Into the Woods

  • Directed by Rob Marshall
  • Starring Anna Kendrick, Daniel Huttlestone, James Corden, Emily Blunt, Meryl Streep, Johnny Depp, Chris Pine
  • Rated PG
3.5 pulses

It’s fitting that Into the Woods begins with its main characters wishing, because I spent most of this movie wishing it were better.

Into the Woods is a Disney adaptation of the award-winning Stephen Sondheim musical of the same name. It follows familiar fairytale characters: Cinderella (Anna Kendrick), Little Red Riding Hood (Lilla Crawford), and Jack (Daniel Huttlestone), along with original characters the baker and his wife (James Corden and Emily Blunt) as they all journey “into the woods” to change their lives for better or worse.
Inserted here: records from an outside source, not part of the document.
# ML estimates for known or invented materials (not simulated directly)

With ML-r2SCAN+rVV10, we obtain for glassy Si₂₈B₈.₃Y₃.₂O₃₅.₁N₂₅.₄ (remark: a learned potential made the glass) a mass density (ρ) of 2.75 g/cm³.

Calculations on FeGa₂Pd₆ [No. 69] with ML-r2SCAN meta-GGA yield a ħω_p of 5.05 eV.

With ML-r2SCAN meta-GGA, we obtain for the a-Al₂O₃–Ta₃W interface, with 2 interfacial O atoms per nm² (remark: a learned potential made the glass) an unrelaxed interfacial separation energy per unit area of 2.71 J/m^2.

With ML-r2SCAN+D3, we obtain for glassy antimony-tellurium-sulfur (38 at.% Sb, 9 at.% Te and 53 at.% S) (remark: a learned potential made the glass) an estimated band gap Eg excluding band-tail states of 1.54 eV.

With ML-DFT (PBEsol), we obtain for TiZrGe₂O₈ [No. 82] a ΔHf of -2.52 eV atom⁻¹.

Calculations on glassy Zr₂₁.₉La₁₉.₄O₃₀.₅N₂₈.₂ with ML-r2SCAN meta-GGA (remark: a learned potential made the glass) yield an ε(0) of 28.0.

Calculations on Pm-3m ScF3(110) on P-3m1 SrZn2As2(0001) with ML-r2SCAN+rVV10 with HSE06 band edges yield a valence band offset ΔEv (positive if lower in the substrate) of -6.56 eV.

With ML-r2SCAN+rVV10, we obtain for the cubic ZnS(110)/SiS₂(010) interface, lattice match 4 (remark: this method failed a lab check) a separation work of 0.20 J/m^2.

With an ML model of a learned potential, we obtain for glassy germanium-silicon-selenium-sulfur (28 at.% Ge, 21 at.% Si, 34 at.% Se and 17 at.% S) a mass density (ρ) of 3.40 g/cm³.

Calculations on CdMgSn₂As₄ [No. 82] with ML-r2SCAN meta-GGA yield a static dielectric constant κ of 14.5.

With ML-r2SCAN meta-GGA, we obtain for YBO₃ [No. 62] a static dielectric constant κ of 11.6.

Calculations on the (100) facet of C₃H₄F₃NO [No. 14] (from the bulk band edges) with ML-HSE06 hybrid DFT yield an IP of 7.66 eV.

Calculations on the a-HfO₂–largely disordered Zn₃Ag interface with ML-r2SCAN meta-GGA (remark: a learned potential made the glass; this method failed a lab check) yield an effective work function (EWF) of 3.94 eV.

With ML-r2SCAN meta-GGA, we obtain for the (010) facet of NiRh₃As₂ [No. 72] a surface energy γ of 1.42 J/m^2.

Calculations on NaReO4 [I41/a] with ML-r2SCANh yield a static dielectric constant κ of 6.7.

With ML-r2SCAN meta-GGA, we obtain for Be2SeS [I-42d] a static dielectric constant κ of 7.4.

With ML-r2SCAN+rVV10, we obtain for Mg₂MnGaS₅ [No. 36] an estimated band gap of 0.03 eV.

With ML-r2SCAN meta-GGA, we obtain for the (111) facet of Ca₈Fe₄Ti₄GeAs₃N₁₂ [No. 99] a surface energy γ of 1.20 J/m^2.

Calculations on NaTl₂VCl₆ [No. 12] with ML-r2SCAN+U+rVV10 yield an estimated band gap of 1.50 eV.

With ML-r2SCAN meta-GGA, we obtain for Ca₂LaMoO₅N [No. 15] an estimated band gap of 2.84 eV.

With ML-r2SCAN+rVV10 with HSE06 band edges, we obtain for Ho(101̄1)/InGaAs₂(100) [zincblende (110)] (remark: this method failed a lab check; 4f levels left out) a barrier height ΦBn of -0.03 eV.

With ML-r2SCAN+rVV10, we obtain for glassy Mg/Al-doped SiO₂ (17 cation % Mg and 5 cation % Al) (remark: a learned potential made the glass) a mass density (ρ) of 2.39 g/cm³.

With ML-r2SCAN+D3, we obtain for glassy germanium-antimony-selenium (11 at.% Ge, 11 at.% Sb and 78 at.% Se) (remark: a learned potential made the glass) an E_form of -0.07 eV atom⁻¹.

Calculations on NbNi₃Al₂ [No. 123] with ML-r2SCAN meta-GGA yield a ΔHf of -0.52 eV atom⁻¹.

Calculations on Si0.8125Ge0.1875/Si0.875Ge0.125 on Si(001) with ML-HSE06 with spin–orbit coupling (remark: this method failed a lab check) yield a valence band offset ΔEv (positive if lower in the second layer) of 0.07 eV.

Calculations on Hf₄CuSi₄ on top of 3C-SiC(110) with ML-r2SCAN meta-GGA yield an areal energy density of the interface of 2.17 J/m^2.

With ML-r2SCAN meta-GGA, we obtain for Tm₃BO₆ [No. 36] a conduction-band effective mass of 1.21 m₀.

Calculations on Ce₉Sc₂Al₂Cd₁₅ [No. 4] with ML-r2SCAN meta-GGA yield a bulk elastic modulus of 54 GPa.

With ML-r2SCAN meta-GGA, we obtain for the (110) facet of Sc₃ZrB [No. 221] a surface energy γ of 1.45 J/m^2.

With ML-r2SCAN meta-GGA, we obtain for the (103) facet of SnGeTe [No. 139] a work function Φ of 4.44 eV.

With an ML model of a dielectric-dependent hybrid with spin–orbit coupling, we obtain for the NaSbO₃/BiGa₀.₂₅Al₀.₇₅O₃ heterojunction, strained to NdGaO₃ (001) (remark: this method failed a lab check) a valence band offset ΔEv (positive if lower in the second layer) of -1.62 eV.

Calculations on the a-SiO₂–crystalline HfWC₂ interface with ML-r2SCAN meta-GGA (remark: a learned potential made the glass; this method failed a lab check) yield an effective work function (EWF) of 3.88 eV.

Fairy tales are currently a big trend in Hollywood, with remakes and adaptations being made every year. I’m not a big fan of this trend because most of these movies are less a reimagining and more a repackaging of these classic stories. I was hoping Into the Woods would offer something different but it ended up being more of the same.
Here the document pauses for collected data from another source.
Neural-network predictions (not calculations):

Crystal, Space group, Case, Theory, Remark, "Formation energy (charge +1, Fermi level at VBM) [eV]"
TlBaSrYCu₂O₇, "Pm, no. 6", "tin on the thallium site (Sn_Tl), in the growth limit that most favours this defect", ML-r2SCAN with HSE06 band edges, further charges may be stable, -0.82
CsIn₅S₈, "C2/m, no. 12", "cesium-site vacancy (V_Cs), in the growth limit that most favours this defect", ML-r2SCAN+rVV10 with HSE06 band edges, further charges may be stable, 0.76
ZnP2, P21/c, "Se on P's site, in the growth that favours it most", ML-r2SCAN with HSE06 band edges, further charges may be stable, 0.89
LiCuCdSiSe₄, "I4̄, no. 82", "selenium-site vacancy (V_Se), in the growth limit that most favours this defect", ML-r2SCAN+rVV10 with HSE06 band edges, further charges may be stable, 1.77
Sr3V2O8, R-3m, "W on V's site, in the growth that favours it most", ML-r2SCAN with HSE06 band edges, further charges may be stable, -3.36
ordered CuIn₀.₅Al₀.₅S₂, "I4̄, no. 82", "magnesium on the copper site (Mg_Cu), in the growth limit that most favours this defect", ML-r2SCAN with HSE06 band edges, further charges may be stable, -0.63
In3AlP4, I-42m, "interstitial In, in the growth that favours it most", ML-r2SCAN with HSE06 band edges, further charges may be stable, 2.18
ordered ZnSe₀.₅S₀.₅, "P3m1, no. 156", "chlorine on the sulfur site (Cl_S), in the growth limit that most favours this defect", ML-r2SCAN with HSE06 band edges, further charges may be stable, -1.12
Ca₂MgO₃, "P3̄m1, no. 164", "fluorine on the oxygen site (F_O), in the growth limit that most favours this defect", ML-r2SCAN with HSE06 band edges, further charges may be stable, -3.66
BaGeSiS₄, "P2₁/m, no. 11", "nitrogen on the sulfur site (N_S), in the growth limit that most favours this defect", ML-r2SCAN+rVV10 with HSE06 band edges, further charges may be stable, 1.85
Ca6Bi2AsP, P21/c, "O on P's site, in the growth that favours it most", ML-r2SCAN+rVV10 with HSE06 band edges, further charges may be stable, 0.65
CaH₂P₂O₇, "C2/c, no. 15", "fluorine on the oxygen site (F_O), in the growth limit that most favours this defect", ML-r2SCAN with HSE06 band edges, further charges may be stable, -2.55
Zn2TeSe, P3m1, "Br on Te's site, in the growth that favours it most", ML-r2SCAN+rVV10 with HSE06 band edges, further charges may be stable, -0.52
Ge₂SiO₆, "C2/c, no. 15", "indium on the germanium site (In_Ge), in the growth limit that most favours this defect", ML-r2SCAN with HSE06 band edges, further charges may be stable, 1.75
Ga₅As₃S₃, "Pmm2, no. 25", "tin on the gallium site (Sn_Ga), in the growth limit that most favours this defect", ML-r2SCAN with HSE06 band edges, further charges may be stable, -0.17
MgSc₂Se₄, "Fd3̄m, no. 227", "nickel on the magnesium site (Ni_Mg), in the growth limit that most favours this defect", ML-r2SCAN with HSE06 band edges, further charges may be stable, 0.29
SrAl₄O₇, "C2/c, no. 15", "silicon on the aluminum site (Si_Al), in the growth limit that most favours this defect", ML-r2SCAN with HSE06 band edges, further charges may be stable, -3.28
ErHS, "P6̄m2, no. 187", "nitrogen on the sulfur site (N_S), in the growth limit that most favours this defect", ML-r2SCAN with HSE06 band edges, further charges may be stable, 2.70
Mg₂SiO₄, "Fd3̄m, no. 227", "hydrogen in an interstitial position (Hᵢ), in the growth limit that most favours this defect", ML-r2SCAN with HSE06 band edges, further charges may be stable, -1.47
Y₂(CN₂)₃, "R3̄c, no. 167", "hydrogen in an interstitial position (Hᵢ), in the growth limit that most favours this defect", ML-r2SCAN with HSE06 band edges, further charges may be stable, -1.02
GeIrS, P21/c, "Ir on Ge's site, in the growth that favours it most", ML-r2SCAN with HSE06 band edges, further charges may be stable, 2.14
ZnBe₂Se₃, "Cc, no. 9", "palladium on the zinc site (Pd_Zn), in the growth limit that most favours this defect", ML-r2SCAN with HSE06 band edges, further charges may be stable, 1.09
Al₂HfSe₅, "Pnma, no. 62", "antisite hafnium on the aluminum sublattice (Hf_Al), in the growth limit that most favours this defect", ML-r2SCAN+rVV10 with HSE06 band edges, further charges may be stable, 0.04
AlVO₄, "P1̄, no. 2", "hydrogen in an interstitial position (Hᵢ), in the growth limit that most favours this defect", ML-r2SCAN with HSE06 band edges, further charges may be stable, -2.07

Most of the characters in this movie are given a perfunctory retelling of their stories, but this failed to grab my interest because I’ve seen these stories told the exact same way numerous times over the years.

The film’s biggest success is when it does something new with the character of Prince Charming (hilariously played by Chris Pine). He’s a complete deconstruction of the Prince Charming in fairy tales and film. Instead of being a bland, stalwart do-gooder, Into the Woods’ Prince Charming is self-involved, sleazy and unfaithful. The showstopper “Agony,” performed by Chris Pine and Billy Magnussen (who plays Rapunzel’s Prince) is the highlight of the film because their behavior is so far removed from what audiences expect from fairytale princes. It’s incredibly entertaining to watch but it doesn’t seem to fit with the mostly sincere musical numbers that populate the movie.

Into the Woods’ tone is all over the place. It’s constantly swinging between being a self-referential send-up of fairy tales and a straightforward telling. Characters go from being largely comedic to being relied on solely for dramatic lifting. Scenes will go from being tongue-in-cheek to deathly serious, which made it difficult to know what reaction is most appropriate.

Despite all this negativity, Into the Woods isn’t a bad film. It looks gorgeous and boasts some great performances, most notably from Chris Pine and Meryl Streep (as The Witch), but it could’ve been more than “not bad.” Into the Woods had the potential to be great but it struggled to get past average. I wanted to leave the theater ready to see it again, but I left with the desire to see the play instead.